Cut Africa out of the Bible and Christian memory, and you have misplaced many pivotal scenes of salvation history. It is the story of the children of Abraham in Africa; Joseph in Africa; Moses in Africa; Mary, Joseph and Jesus in Africa; and shortly thereafter Mark and Perpetua and Athanasius and Augustine in Africa.

— Thomas C. Oden

The faithful are called through grace to be partakers of God's holiness (Heb. 12), restored to their primordial capacity to reflect, like a mirror, the radical holiness and purity of God, even though their mirroring is always imprecise (Irenaeus, Ag. Her. 5.16).

— Thomas C. Oden

Human love is created with some capacity, however distorted, to love God and to love creatures through God.

— Thomas C. Oden

Rightly understood, it is an all-embracing, intrusive question, and for this reason many prefer to dodge it or to proceed as if it were an abstract, theoretical question.

— Thomas C. Oden

At Vatican II my mind was growing through the embryonic beginning of a reversal of moral conscience unlike any I had known. I found myself increasingly critical of the Freudian psychoanalysis that had long shaped my interest in personal behavior change. I better recognized the long captivity of Protestant pastoral care to contemporary psychology and became a critic of the very accommodation to modern consciousness that I myself had advocated throughout the preceding decade.

— Thomas C. Oden

A delicate balance is required: keep the penitent tautly close to the point of recognizing sin, and then allow the relief of that pressure to flow through forgiveness. Confession increases this tautness, only to clear the path for release.

— Thomas C. Oden

In this sense every serious choice has a tragicomic dimension. For it is impossible to be a human being without choosing, and it is impossible to choose without value denials, and it is impossible to deny values without guilt. That is a very simple though, but it forms the core definition of guilt: an awareness of significant value loss for which I know myself to be responsible. Guilt is the self-knowing of moral loss.

— Thomas C. Oden

Between 1946-1956, every turn was a left turn. I had to fend off temptations toward anarchism. I was more deeply drawn into the vision of an egalitarian society shaped by radical social engineering, Marxist historical and sociological interpretation, and resource redistribution. Everything imaginable seemed possible for my young mind, and I was well rewarded for my utopian thoughts by those older leaders of my church. Resistance to all those ideas simply didn't occur either on my part or on the part of people I knew, including family and friends. I was on a mission to make the world a much better place and felt empowered to actually transform our society

— Thomas C. Oden

To the extent that we are trapped by the overvaluing, idealizing tendency, we are not free fully to celebrate the limited but real goods of creation.
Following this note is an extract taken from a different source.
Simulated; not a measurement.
{"formula": "K2Si2O5", "space_group": "Cc", "property": "relaxed structure and ground state", "method": {"name": "rev-vdW-DF2", "program": "VASP 6.6.1", "in_general": "The crystal is relaxed with density functional theory in VASP, a plane-wave PAW code, using rev-vdW-DF2, a nonlocal van der Waals functional, with spin. DFT starts from a learned potential's guess (PET-MAD or PET-OMat) where that lies near the starting structure, and from the starting structure too where the guess goes far. A few collinear magnetic orders are tried wherever a moment survives, and the relaxation keeps the starting symmetry unless such an order lowers it. All this is at 0 K, for perfectly ordered crystals, without zero-point energy, spin–orbit coupling or a Hubbard U. VASP gives the energies, forces and stresses, and our own optimiser moves the atoms and the cell, with the stress corrected for the finite cutoff."}, "structure": {"cell": {"a": 16.337, "b": 11.296, "c": 9.951, "beta": 115.86}, "sites": [["K", "4a", 0, 0.0142, 0], ["K", "4a", 0.0158, 0.24, 0.7654], ["K", "4a", 0.0553, 0.4785, 0.9534], ["K", "4a", 0.155, 0.2255, 0.6066], ["K", "4a", 0.3025, 0.2334, 0.0042], ["K", "4a", 0.3578, 0.242, 0.4156], ["Si", "4a", 0.1015, 0.27, 0.2202], ["Si", "4a", 0.1945, 0.0235, 0.3608], ["Si", "4a", 0.2173, 0.4849, 0.8075], ["Si", "4a", 0.3227, 0.0186, 0.7058], ["Si", "4a", 0.3391, 0.4827, 0.6486], ["Si", "4a", 0.4414, 0.2517, 0.8068], ["O", "4a", 0.0379, 0.301, 0.3096], ["O", "4a", 0.0425, 0.2419, 0.0494], ["O", "4a", 0.112, 0.06, 0.7674], ["O", "4a", 0.1551, 0.3841, 0.8247], ["O", "4a", 0.166, 0.388, 0.243], ["O", "4a", 0.176, 0.1683, 0.3264], ["O", "4a", 0.2285, 0.0125, 0.5449], ["O", "4a", 0.2517, 0.4374, 0.6805], ["O", "4a", 0.2869, 0.0113, 0.8389], ["O", "4a", 0.3075, 0.4821, 0.4651], ["O", "4a", 0.3582, 0.1575, 0.7086], ["O", "4a", 0.3772, 0.3946, 0.2264], ["O", "4a", 0.3951, 0.0821, 0.2305], ["O", "4a", 0.4152, 0.373, 0.7018], ["O", "4a", 0.4572, 0.2729, 0.9732]], "relaxed_in": "rev-vdW-DF2", "starting_structure": "a measured one from the Crystallography Open Database", "before_relaxation": {"space_group": "Cc", "cell": {"a": 16.322, "b": 11.243, "c": 9.919, "beta": 115.97}, "sites": [["K", "4a", 0, 0.0149, 0], ["K", "4a", 0.0161, 0.2396, 0.7638], ["K", "4a", 0.0547, 0.4792, 0.95], ["K", "4a", 0.1553, 0.2254, 0.6055], ["K", "4a", 0.3037, 0.2333, 0.0013], ["K", "4a", 0.3578, 0.2432, 0.4129], ["Si", "4a", 0.1009, 0.27, 0.2184], ["Si", "4a", 0.1951, 0.0246, 0.3571], ["Si", "4a", 0.2157, 0.486, 0.8062], ["Si", "4a", 0.3231, 0.0186, 0.7031], ["Si", "4a", 0.3374, 0.4822, 0.6475], ["Si", "4a", 0.4413, 0.2522, 0.8048], ["O", "4a", 0.0373, 0.2969, 0.3052], ["O", "4a", 0.0428, 0.2431, 0.0485], ["O", "4a", 0.1147, 0.0592, 0.7687], ["O", "4a", 0.1551, 0.384, 0.8209], ["O", "4a", 0.1637, 0.3885, 0.2445], ["O", "4a", 0.1739, 0.1672, 0.3204], ["O", "4a", 0.2318, 0.0157, 0.5409], ["O", "4a", 0.2513, 0.4411, 0.6821], ["O", "4a", 0.2847, 0.0087, 0.8315], ["O", "4a", 0.3049, 0.4824, 0.4651], ["O", "4a", 0.3608, 0.1557, 0.713], ["O", "4a", 0.3781, 0.3965, 0.2247], ["O", "4a", 0.3949, 0.0816, 0.2278], ["O", "4a", 0.411, 0.3718, 0.6987], ["O", "4a", 0.4587, 0.2742, 0.9705]]}}, "values": {"volume_Å3_per_atom": 15.3, "density_g_per_cm3": 2.58, "formation_energy_eV_per_atom": -2.632, "band_gap_eV": 4.35, "least_direct_gap_eV": 4.35, "magnetic_order": "none"}, "measured": ["Measured at 150 K: a = 16.322 Å, b = 11.243 Å, c = 9.919 Å and β = 115.97° (Acta Crystallographica B, 1998; COD 2003026). The relaxed volume is 1.0% larger. In the measured cell, the relaxed fractional coordinates put every atom within 0.08 Å of its measured place."], "notes_on_the_results": {"notes": ["Relaxed K₂Si₂O₅: space group Cc, 54 atoms in the primitive cell, 15.30 Å³ per atom, 2.58 g/cm³", "Neighbours: K1 has 9 O (7 at 2.62 to 3.16 and 2 at 3.56 to 3.57 Å), 5 Si at 3.35 to 3.61 Å and 3 K (1 at 3.46 and 2 at 3.54 Å) [1 more O at 3.70 Å]. K2 has 6 O at 2.57 to 2.73 Å [KO₆ octahedron, angles 83 to 100°]. K3 has 6 O at 2.68 to 3.16 Å [4 more O at 3.64 to 3.74 Å]. K4 has 8 O at 2.74 to 3.11 Å [1 more O at 3.39 Å]. K5 has 7 O at 2.70 to 3.24 Å [2 more O at 3.54 to 3.56 Å]. K6 has 9 O at 2.67 to 3.29 Å [1 more O at 3.77 Å]. Si1, Si2, Si3, Si4, Si5 and Si6 have 4 O at 1.57 to 1.68 Å [SiO₄ tetrahedron, angles 100 to 118°]. O1, O6, O9 and O11 have 2 Si at 1.66 to 1.67 Å (136 to 145° apart) and 2 K at 2.82 to 3.11 Å. O2, O4, O12, O13 and O15 have 1 Si at 1.58 Å and 4 K at 2.61 to 2.91 Å. O3 has 1 Si at 1.57 Å and 5 K (3 at 2.57 to 2.74 and 2 at 3.56 Å). O5 has 2 Si at 1.65 Å (161° apart) and 2 K at 2.84 and 3.29 Å. O7 has 2 Si at 1.67 Å (141° apart) and 3 K (1 at 2.87, 1 at 3.13 and 1 at 3.57 Å). O8 has 2 Si at 1.67 and 1.68 Å (130° apart) and 2 K at 2.78 and 3.16 Å. O10 and O14 have 2 Si at 1.66 to 1.67 Å (139 to 140° apart) and 3 K at 2.94 to 3.24 Å. The shortest Si–Si distance is 3.03 Å and K–K 3.18 Å.", "Formation energy: −2.632 eV per atom, from bcc K (space group Im-3m), Si (space group Fd-3m) and O₂ molecules.", "Magnetism: no moments survive from a start with parallel spins.", "Band gap (rev-vdW-DF2): 4.35 eV, direct, at Γ."]}, "run_times": {"this_calculation": ["The learned potential PET-MAD, first guess at the structure, which DFT may not use (54 atoms): 21 s on 4 vCPUs (AMD EPYC).", "VASP, rev-vdW-DF2 single point, 2 runs (54 atoms): 3.7 min (9 k-points, spin-polarised, light settings) and 7.8 min (24 k-points) on 32 vCPUs.", "The learned potential PET-OMat, finite-difference Hessian to precondition DFT's relaxation (54 atoms): 25 s on 4 vCPUs (AMD EPYC).", "VASP, rev-vdW-DF2 relaxation (54 atoms, 9 k-points, 5 steps): 17 min on 32 vCPUs (AMD EPYC).", "VASP, rev-vdW-DF2 single point with band energies (54 atoms, 12 k-points, bands at 58 k-points): 24 min on 32 vCPUs (AMD EPYC).", "Together these used 28 vCPU-hours."]}}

Idolatry by definition is not an accurate assessment of creaturely goods, but an overvaluing of them so as to miss the richness of their actual, limited values. If I worship my tennis trophies, my Mondrian, my family tree, my Kawasaki, or my bank account, then I do not really receive those goods for what they actually are - limited, historical, and finite - goods which are vulnerable to being taken away by time and death. When I pretend that a value is something more than it is, ironically I value it less appropriately than it deserves. Biblical psychology invites us to relate ourselves absolutely to the absolute and relatively to the relative.

— Thomas C. Oden

I now understand that I would never have been able to become a plausible critic of the absurdities of modern consciousness until I myself had experienced them. I did not become an orthodox believer or theologian until after I tried out most of the errors long rejected by Christianity. If my first forty years were spent hungering for meaning in life, the last forty have been spent in being fed. If the first forty were prodigal, the last forty have been a homecoming.

— Thomas C. Oden

There reigns in the broken human heart a feeling of discord, a lack of congruence between what is and what ought to be (Augustine, Conf. 5).

— Thomas C. Oden

God foreknows the use of free will, yet this foreknowledge does not determine events. Rather, what God foreknows is determined by what happens, part of which is affected by free will.